Friday, May 20, 2011

Just in Case

So the freaks are at it again, or so we think. Rumor has it that today will be our last day on Earth, or not, depending on your "score." I should hope I'd be 'swept up' or 'beamed up' or more comfortingly 'gently picked up and cradled' perhaps in the arms of someone that would feel like being scooped up in the arms of your mom.

Paul swears (and is usually right) that these things make big news now due our obsession with "media," "constant updates," and "instant gratificiation" that play into our "addiction to rushes of adrenaline and endorphins that are fed by checking our Facebook pages and Twitter feeds a thousand times daily." Or something to that effect. And I want him to be right, because Paul's right makes me feel at ease. But, amidst my emersion in my crazy, happy, not so perfectly perfect life, I've had time I wonder. Could this freak be right?
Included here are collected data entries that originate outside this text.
First-principles data

formula  system  theory  remark  log10[k(250 °C)/s⁻¹] for the adsorbed precursor state reacting
amorphous TiO2 with 4.1 OH per nm²  reaction [C4H12NSi]* + Ru(tmm)(CO)3 → [C4H12NSi]Ru(tmm)(CO)2* + CO (Ru(tmm)(CO)3 = tricarbonyl(trimethylenemethane)ruthenium) at a full inhibitor layer of bis(dimethylamino)dimethylsilane (bound by SiMe2(NMe2)2 + H* → SiC4H12N* + C2H7N; 2.0 per nm²), 1.46 nm² cell, gas at 10 Pa  transition-state theory on optB88-vdW//r²SCAN+rVV10  not checked against measurements; an unconfirmed saddle; one patch of a glass that a learned potential made; with estimated vibrations  -4.9
clean Ru(0001) surface  reaction Hf(OtBu)4 → C16H35HfO4* + H* (by C-H scission; Hf(OtBu)4 = tetrakis(tert-butoxo)hafnium) at a full inhibitor layer of acetylacetone (enol) (bound by Hacac → C5H7O2* + ½ H2; 2.5 per nm²), 1.57 nm² surface unit cell, gas-phase pressure of 10 Pa  transition-state theory on rev-vdW-DF2//r²SCAN+rVV10  not checked against measurements; the inhibitors move aside, over an unknown barrier; with estimated vibrations  -6.5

Task: estimate the transition-state theory on rev-vdW-DF2//r2SCAN+rVV10 result for the reaction [C4H12NSi]* + Zr(NMe2)4 → NMe2* + [C4H12NSi]Zr(NMe2)3* (Zr(NMe2)4 = tetrakis(dimethylamido)zirconium) at a full inhibitor layer of bis(dimethylamino)dimethylsilane (bound by SiMe2(NMe2)2 → SiC4H12N* + C2H6N*; 1.1 per nm²) on clean TiN(100) (at a gas pressure of 10 Pa, in a 1.78 nm² simulation cell) (remark: not checked against measurements; a higher saddle may lie on the way; from a constrained structure, not a true saddle; with estimated vibrations).
Answer: Arrhenius activation energy of the reaction from the adsorbed state (250 °C) 2.87 eV, log10 of the rate constant of the reaction from the adsorbed state in s⁻¹ (250 °C) -20.2 and log10 of the forward rate per site in s⁻¹, ignoring the reverse reaction (250 °C) -29.5

Q: What does LAK on r2SCAN geometries give for an O atom (bonded to 1 In and 3 Zn; 3.15 Å from the defect) at interstitial H (charge -1; as a hydroxyl; nearest metals Zn at 2.4 Å, Zn at 2.5 Å, Zn at 2.5 Å, Zn at 2.5 Å and Zn at 2.6 Å) in amorphous InZnO_x (In/Zn = 1/5) (remark: such values missed their lab check; a learned potential made the glass; it may ionize in a larger cell; metals trap two of the electrons, and in HSE06 such forms are almost never as stable as charge +1)?
A: The quadrupole coupling C_Q of ¹⁷O is -1.74 MHz.

Q: What does r2SCAN give for interstitial H in amorphous In-Zn oxide (In:Zn = 1:1) (mean over O sites bonded to 1 In + 3 Zn) (remark: a learned potential made the glass; not checked against measurements)?
A: The energy relative to the average O site (charge +1) is -0.04 eV.

Q: What does ωB97M-V//PBE0-D3(BJ) give for the gas-phase reaction SeH(OMe) → SeH + OMe (remark: not checked against measurements)?
A: The bond dissociation enthalpy at 298 K is 204.8 kJ/mol, the Gibbs energy of reaction at 298 K and 1 bar is 163 kJ/mol, the Gibbs energy of reaction at 500 K and 1 bar is 135 kJ/mol and the Gibbs energy of reaction at 700 K and 1 bar is 107 kJ/mol.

I want to be terrified, but I'm not. We've spent this week doing what we always do the best we can. When the only fear you harbor is the fear of regret, you plant all your seeds each day that the sun comes up. I've spent days playing in the sand with my boys and laughing with my friend. I've laid awake at night with Paul talking about life and fallen asleep holding hands. I've spent less time in the kitchen and more time with my family after dinner, I've held my boys a little too long after they (should have fallen asleep) and after they have. I've run miles gulping deep breaths of fresh air, feeling the hot sun on my shoulders and tasting the cooling scent of eucalyptus in the breeze. I've driven with my windows down and my music up. I've brushed off the things that just don't matter. I caved to an unsually clingy Sam who just couldn't bear to be separated from Peter and I today and so we reloaded his backpack and walked right back out of preschool, all together, hand in hand, to play, to see Dad at work, to eat lunch together at McDonalds.
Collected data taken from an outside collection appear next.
{"formula": "CdGeAs2(110)/HoN(100) interface", "xc": "r2SCAN+rVV10", "work of separation [J m⁻²]": 0.74, "shortest interatomic distance across the interface [Å]": 1.92, "interfacial dipole [eV]": 1.29}
{"formula": "Ta3Pt gate on a-HfSiO4", "xc": "DFT (r2SCAN)", "remark": "a learned potential made the glass; this method failed a lab check: effective work function on HfO₂", "effective workfunction Φ_eff [eV]": 4.270}
{"formula": "Hg0.6875Cd0.3125S0.6875Se0.3125/HgMgSe (Hg fraction 0.6875) heterostructure, strained to GaSb (001)", "xc": "HSE06 with spin–orbit coupling", "conduction band offset Ec(Hg0.6875Mg0.3125Se) − Ec(Hg0.6875Cd0.3125S0.6875Se0.3125) [eV]": 0.206, "valence band offset Ev(Hg0.6875Cd0.3125S0.6875Se0.3125) − Ev(Hg0.6875Mg0.3125Se) [eV]": -0.013, "theoretical Eg(Hg0.6875Cd0.3125S0.6875Se0.3125) [eV]": 0.514, "theoretical Eg(Hg0.6875Mg0.3125Se) [eV]": 0.707}
{"formula": "Fm-3m TaC(100) on R-3m Cs2O(0001)", "xc": "r2SCAN+rVV10", "shortest interatomic distance across the interface [Å]": 3.50, "interfacial dipole [eV]": 2.00}
{"formula": "bilayer Ni(OH)2", "xc": "r2SCAN+rVV10", "work of separation [J m⁻²]": 0.632, "interfacial shear stiffness [GPa/nm]": 87.6, "vdW gap between facing atomic planes [Å]": 0.528}
{"formula": "In0.9375Ga0.0625P/In0.5625Ga0.4375As on InP(001)", "xc": "HSE06 with spin–orbit coupling", "conduction band offset Ec(In0.5625Ga0.4375As) − Ec(In0.9375Ga0.0625P) [eV]": -0.331, "valence band offset Ev(In0.9375Ga0.0625P) − Ev(In0.5625Ga0.4375As) [eV]": -0.433, "theoretical Eg(In0.9375Ga0.0625P) [eV]": 1.365, "theoretical Eg(In0.5625Ga0.4375As) [eV]": 0.601}
{"formula": "Mo2N(100) on GeSe(100)", "xc": "r2SCAN+rVV10 with HSE06 band edges", "remark": "this method failed a lab check: a barrier's change between two metals on one substrate", "n-type Schottky barrier height [eV]": 0.41, "p-type Schottky barrier height [eV]": 0.92}
{"formula": "Sr-ended SrHfO3(101)–Zn(0001) interface", "xc": "r2SCAN+rVV10", "remark": "this method failed a lab check: a work of adhesion's change between two substrates", "work of separation [J m⁻²]": 0.94, "Wad (capped at 2γ_metal) [J m⁻²]": 0.94, "contact angle [degrees]": 51}
{"formula": "Fd-3m Lu2Ti2O7(110) on Fm-3m Li2S(110)", "xc": "r2SCAN+rVV10", "work of separation [J m⁻²]": 0.71, "shortest interatomic distance across the interface [Å]": 1.87, "interfacial dipole [eV]": -0.70}
{"formula": "VIr in contact with H-terminated diamond(111)", "xc": "DFT (r2SCAN)", "energy per unit interface area [J m⁻²]": 1.77}
{"formula": "ZnGa2O4(110)/NiAl(110) interface", "xc": "r2SCAN+rVV10", "remark": "an idealized interface; this method failed its lab check", "clamped-ion interfacial 1/C [m²/F]": 0.6, "ΔEOT in the optical (ion-clamped) limit [Å]": 0.2}
{"formula": "Co2B(110)/hexagonal CdSe(10-10) interface", "xc": "r2SCAN+rVV10", "remark": "this method failed a lab check: work of separation", "work of separation [J m⁻²]": 1.99}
ordered Ge0.8Si0.2(100) [C2/m], 11.4 Å film, hydrogen-capped; DFT-LDA (remark: doubtful: the cell's symmetry or starting geometry may have kept it from a lower structure); E_vac − E_CBM 3.74 eV
Al2 Ga1 Sb3(11-20) [P3m1], 8.7 Å film; HSE; E_vac − E_CBM 3.96 eV
ordered Cd0.5Hg0.5Te(11-20) [P3m1], 6.9 Å film; GGA-PBEsol; E_vac − E_CBM 3.87 eV
beta-germanium nitride(0001), 7.7 Å film; DFT-LDA; E_vac − E_CBM 5.43 eV
chalcopyrite AgAlSe2 [I-42d], (110) surface, 4.2 Å film; GGA-PBEsol; E_vac − E_CBM 3.60 eV
ordered Mo0.5W0.5S2, freestanding sheet; GGA-PBEsol; E_vac − E_CBM 4.05 eV
ordered Sb2Se1.5S1.5 [Pmn2_1], freestanding sheet, 1 layer; PBE+D3(BJ) (remark: doubtful); E_vac − E_CBM 4.32 eV
LiGe2N3 [Cmc21], (110) surface, 14.3 Å film; DFT-LDA; E_vac − E_CBM 3.30 eV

[r2SCAN with HSE06 band edges] W2O3(PO4)2 [Pnma], interstitial O: ZPL for capture of a valence-band hole (initial charge state 0) = 2.12 eV, reorganization energy for hole capture by the q = 0 defect = 1.50 eV
[DFT-HSE06] β-TiBa2O4, chlorine incorporated on the oxygen sublattice, Wyckoff position 4e at (0.14, 0.68, 0.64) (remark: further charges may be stable): ZPL for capture of a valence-band hole (initial charge state 0) = 4.29 eV, reorganization energy for hole capture by the q = 0 defect = 1.38 eV, average vibrational quantum for hole capture by a center of charge 0 = 56 meV, classical hole capture barrier (q = 0) = 1.53 eV, E_em (radiative h⁺ capture, initial charge 0) = 2.90 eV, PL FWHM (300 K, hole capture, initial charge 0) = 0.73 eV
Rh16W7MoO48 (space group Fmmm), (100) surface by r2SCAN => surface energy 1.34 J/m2
La2CuS4 (space group P21/c), (110) surface by r2SCAN (remark: may be polar) => surface energy 0.66 J/m2
Rb3TlO3 (space group P21/c), (100) surface by r2SCAN => surface energy 0.27 J/m2
La4Ni2Ru (space group I-42d), (110) surface, treated as non-magnetic by r2SCAN => surface energy 0.76 J/m2
Mg15PdHf8O32 (space group P1), (100) surface by r2SCAN => surface energy 0.85 J/m2
Sc2Au2Sn (space group P4/mbm), (201) surface by r2SCAN+rVV10 => surface energy 1.34 J/m2
CdZn3S4 (space group P-43m), (310) surface by r2SCAN+rVV10 => surface energy 0.87 J/m2
Cd4Te3O11(TeO3) (space group P-1), (001) surface by r2SCAN => surface energy 0.63 J/m2
Al5As3Se3 (space group Cm), (101) surface by r2SCAN => surface energy 0.70 J/m2
YPt5As (space group P4/mmm), (001) surface by r2SCAN => surface energy 1.02 J/m2
La2NiO4 (space group Cmce), (100) surface by r2SCAN+U => surface energy 1.03 J/m2
magnesium zirconate (space group R-3), (01-15) surface by r2SCAN+rVV10 => surface energy 1.47 J/m2
HoCr4Al8 (space group I4/mmm), (101) surface by r2SCAN => surface energy 1.65 J/m2
CsCl-type ZrZn, (221) surface by LDA => surface energy 2.11 J/m2
copper(II) pyroarsenate (space group C2/c), (001) surface by r2SCAN => surface energy 0.62 J/m2
Ta4NiAl (space group P4/nbm), (111) surface, treated as non-magnetic by r2SCAN => surface energy 2.81 J/m2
Within r2SCAN meta-GGA, TiGe in Cmcm is found to have a reflectance (450 nm) of 40 %, a reflectance (550 nm) of 46 %, a reflectance (633 nm) of 53 % and a reflectance (650 nm) of 54 %.

ScY₂Ca in P4/mmm was studied in r2SCAN meta-GGA, where its nearest neighbours (Y–Sc) equals 3.33 Å and its nearest neighbours (Ca–Ca) equals 3.71 Å.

I've thought a lot about our changing world this week especially as I read Sam page upon page of dinosaur facts, nothing ever really stays the same, but instead makes way for something even better. And either way freaks be right or freaks be wrong, I am thankful for their speculations. They make us think, they make us reprioratize and throw all we've got into it each day and that's all we can be sure of, today.